WORK ORDER | From the first line to the last, reproduce the material exactly.

INFORMATION PROVIDED |
::::

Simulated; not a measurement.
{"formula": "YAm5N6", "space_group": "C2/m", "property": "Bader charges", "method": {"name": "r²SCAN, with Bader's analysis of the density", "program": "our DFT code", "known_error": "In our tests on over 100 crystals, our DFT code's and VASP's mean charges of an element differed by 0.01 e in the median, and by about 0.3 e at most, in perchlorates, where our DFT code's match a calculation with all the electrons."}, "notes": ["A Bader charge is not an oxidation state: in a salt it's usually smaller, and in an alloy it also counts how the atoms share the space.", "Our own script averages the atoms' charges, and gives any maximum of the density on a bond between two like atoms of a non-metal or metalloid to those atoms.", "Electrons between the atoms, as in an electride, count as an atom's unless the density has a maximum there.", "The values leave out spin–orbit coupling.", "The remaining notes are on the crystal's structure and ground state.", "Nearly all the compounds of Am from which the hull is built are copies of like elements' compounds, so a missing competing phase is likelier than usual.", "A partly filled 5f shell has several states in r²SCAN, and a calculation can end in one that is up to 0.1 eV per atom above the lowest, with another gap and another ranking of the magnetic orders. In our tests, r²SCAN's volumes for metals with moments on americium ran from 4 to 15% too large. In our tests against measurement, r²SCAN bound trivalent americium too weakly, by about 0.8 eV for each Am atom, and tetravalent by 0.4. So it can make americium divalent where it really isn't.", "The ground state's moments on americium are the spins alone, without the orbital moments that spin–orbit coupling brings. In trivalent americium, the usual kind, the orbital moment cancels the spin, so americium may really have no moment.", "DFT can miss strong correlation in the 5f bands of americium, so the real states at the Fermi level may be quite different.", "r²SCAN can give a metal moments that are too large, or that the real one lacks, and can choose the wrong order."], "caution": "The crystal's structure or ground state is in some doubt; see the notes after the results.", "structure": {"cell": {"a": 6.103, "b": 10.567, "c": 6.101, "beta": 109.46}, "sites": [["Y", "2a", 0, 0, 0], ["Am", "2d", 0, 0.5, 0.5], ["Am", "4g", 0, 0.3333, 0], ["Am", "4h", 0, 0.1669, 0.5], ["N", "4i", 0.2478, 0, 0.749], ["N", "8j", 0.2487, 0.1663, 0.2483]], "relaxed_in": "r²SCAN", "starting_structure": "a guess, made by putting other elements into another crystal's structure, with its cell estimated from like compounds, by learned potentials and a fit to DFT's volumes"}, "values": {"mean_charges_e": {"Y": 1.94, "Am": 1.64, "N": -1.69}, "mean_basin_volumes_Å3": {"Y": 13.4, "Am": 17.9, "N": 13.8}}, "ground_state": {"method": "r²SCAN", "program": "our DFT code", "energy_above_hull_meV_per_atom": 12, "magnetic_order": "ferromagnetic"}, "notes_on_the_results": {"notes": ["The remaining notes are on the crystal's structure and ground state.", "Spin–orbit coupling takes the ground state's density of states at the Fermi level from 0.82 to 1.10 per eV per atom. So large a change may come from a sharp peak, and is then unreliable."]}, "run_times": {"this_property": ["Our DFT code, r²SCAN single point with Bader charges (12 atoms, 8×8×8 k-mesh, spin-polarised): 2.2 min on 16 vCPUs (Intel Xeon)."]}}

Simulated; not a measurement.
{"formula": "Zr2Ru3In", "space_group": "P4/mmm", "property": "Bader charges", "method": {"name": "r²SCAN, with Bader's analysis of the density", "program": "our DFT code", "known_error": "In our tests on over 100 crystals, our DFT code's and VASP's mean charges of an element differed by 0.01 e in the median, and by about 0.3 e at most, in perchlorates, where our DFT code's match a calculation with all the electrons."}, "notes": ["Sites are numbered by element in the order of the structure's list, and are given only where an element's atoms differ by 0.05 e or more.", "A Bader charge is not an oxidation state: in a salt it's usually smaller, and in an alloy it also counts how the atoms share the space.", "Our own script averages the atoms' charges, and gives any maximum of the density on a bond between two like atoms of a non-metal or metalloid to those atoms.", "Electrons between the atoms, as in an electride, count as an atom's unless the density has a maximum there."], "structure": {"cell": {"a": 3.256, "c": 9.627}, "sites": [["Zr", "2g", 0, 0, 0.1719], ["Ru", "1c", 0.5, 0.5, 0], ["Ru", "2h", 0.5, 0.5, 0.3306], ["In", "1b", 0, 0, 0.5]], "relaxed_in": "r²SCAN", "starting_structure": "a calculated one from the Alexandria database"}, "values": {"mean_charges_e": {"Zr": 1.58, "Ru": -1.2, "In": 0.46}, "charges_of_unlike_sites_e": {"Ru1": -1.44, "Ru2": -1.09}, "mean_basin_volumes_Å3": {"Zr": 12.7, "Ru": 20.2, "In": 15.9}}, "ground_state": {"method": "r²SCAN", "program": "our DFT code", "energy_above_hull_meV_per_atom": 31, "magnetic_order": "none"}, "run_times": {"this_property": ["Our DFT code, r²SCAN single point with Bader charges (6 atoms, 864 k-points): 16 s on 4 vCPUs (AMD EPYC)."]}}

::::

EXERCISE RESPONSE |
Simulated; not a measurement.
{"formula": "YAm5N6", "space_group": "C2/m", "property": "Bader charges", "method": {"name": "r²SCAN, with Bader's analysis of the density", "program": "our DFT code", "known_error": "In our tests on over 100 crystals, our DFT code's and VASP's mean charges of an element differed by 0.01 e in the median, and by about 0.3 e at most, in perchlorates, where our DFT code's match a calculation with all the electrons."}, "notes": ["A Bader charge is not an oxidation state: in a salt it's usually smaller, and in an alloy it also counts how the atoms share the space.", "Our own script averages the atoms' charges, and gives any maximum of the density on a bond between two like atoms of a non-metal or metalloid to those atoms.", "Electrons between the atoms, as in an electride, count as an atom's unless the density has a maximum there.", "The values leave out spin–orbit coupling.", "The remaining notes are on the crystal's structure and ground state.", "Nearly all the compounds of Am from which the hull is built are copies of like elements' compounds, so a missing competing phase is likelier than usual.", "A partly filled 5f shell has several states in r²SCAN, and a calculation can end in one that is up to 0.1 eV per atom above the lowest, with another gap and another ranking of the magnetic orders. In our tests, r²SCAN's volumes for metals with moments on americium ran from 4 to 15% too large. In our tests against measurement, r²SCAN bound trivalent americium too weakly, by about 0.8 eV for each Am atom, and tetravalent by 0.4. So it can make americium divalent where it really isn't.", "The ground state's moments on americium are the spins alone, without the orbital moments that spin–orbit coupling brings. In trivalent americium, the usual kind, the orbital moment cancels the spin, so americium may really have no moment.", "DFT can miss strong correlation in the 5f bands of americium, so the real states at the Fermi level may be quite different.", "r²SCAN can give a metal moments that are too large, or that the real one lacks, and can choose the wrong order."], "caution": "The crystal's structure or ground state is in some doubt; see the notes after the results.", "structure": {"cell": {"a": 6.103, "b": 10.567, "c": 6.101, "beta": 109.46}, "sites": [["Y", "2a", 0, 0, 0], ["Am", "2d", 0, 0.5, 0.5], ["Am", "4g", 0, 0.3333, 0], ["Am", "4h", 0, 0.1669, 0.5], ["N", "4i", 0.2478, 0, 0.749], ["N", "8j", 0.2487, 0.1663, 0.2483]], "relaxed_in": "r²SCAN", "starting_structure": "a guess, made by putting other elements into another crystal's structure, with its cell estimated from like compounds, by learned potentials and a fit to DFT's volumes"}, "values": {"mean_charges_e": {"Y": 1.94, "Am": 1.64, "N": -1.69}, "mean_basin_volumes_Å3": {"Y": 13.4, "Am": 17.9, "N": 13.8}}, "ground_state": {"method": "r²SCAN", "program": "our DFT code", "energy_above_hull_meV_per_atom": 12, "magnetic_order": "ferromagnetic"}, "notes_on_the_results": {"notes": ["The remaining notes are on the crystal's structure and ground state.", "Spin–orbit coupling takes the ground state's density of states at the Fermi level from 0.82 to 1.10 per eV per atom. So large a change may come from a sharp peak, and is then unreliable."]}, "run_times": {"this_property": ["Our DFT code, r²SCAN single point with Bader charges (12 atoms, 8×8×8 k-mesh, spin-polarised): 2.2 min on 16 vCPUs (Intel Xeon)."]}}

Simulated; not a measurement.
{"formula": "Zr2Ru3In", "space_group": "P4/mmm", "property": "Bader charges", "method": {"name": "r²SCAN, with Bader's analysis of the density", "program": "our DFT code", "known_error": "In our tests on over 100 crystals, our DFT code's and VASP's mean charges of an element differed by 0.01 e in the median, and by about 0.3 e at most, in perchlorates, where our DFT code's match a calculation with all the electrons."}, "notes": ["Sites are numbered by element in the order of the structure's list, and are given only where an element's atoms differ by 0.05 e or more.", "A Bader charge is not an oxidation state: in a salt it's usually smaller, and in an alloy it also counts how the atoms share the space.", "Our own script averages the atoms' charges, and gives any maximum of the density on a bond between two like atoms of a non-metal or metalloid to those atoms.", "Electrons between the atoms, as in an electride, count as an atom's unless the density has a maximum there."], "structure": {"cell": {"a": 3.256, "c": 9.627}, "sites": [["Zr", "2g", 0, 0, 0.1719], ["Ru", "1c", 0.5, 0.5, 0], ["Ru", "2h", 0.5, 0.5, 0.3306], ["In", "1b", 0, 0, 0.5]], "relaxed_in": "r²SCAN", "starting_structure": "a calculated one from the Alexandria database"}, "values": {"mean_charges_e": {"Zr": 1.58, "Ru": -1.2, "In": 0.46}, "charges_of_unlike_sites_e": {"Ru1": -1.44, "Ru2": -1.09}, "mean_basin_volumes_Å3": {"Zr": 12.7, "Ru": 20.2, "In": 15.9}}, "ground_state": {"method": "r²SCAN", "program": "our DFT code", "energy_above_hull_meV_per_atom": 31, "magnetic_order": "none"}, "run_times": {"this_property": ["Our DFT code, r²SCAN single point with Bader charges (6 atoms, 864 k-points): 16 s on 4 vCPUs (AMD EPYC)."]}}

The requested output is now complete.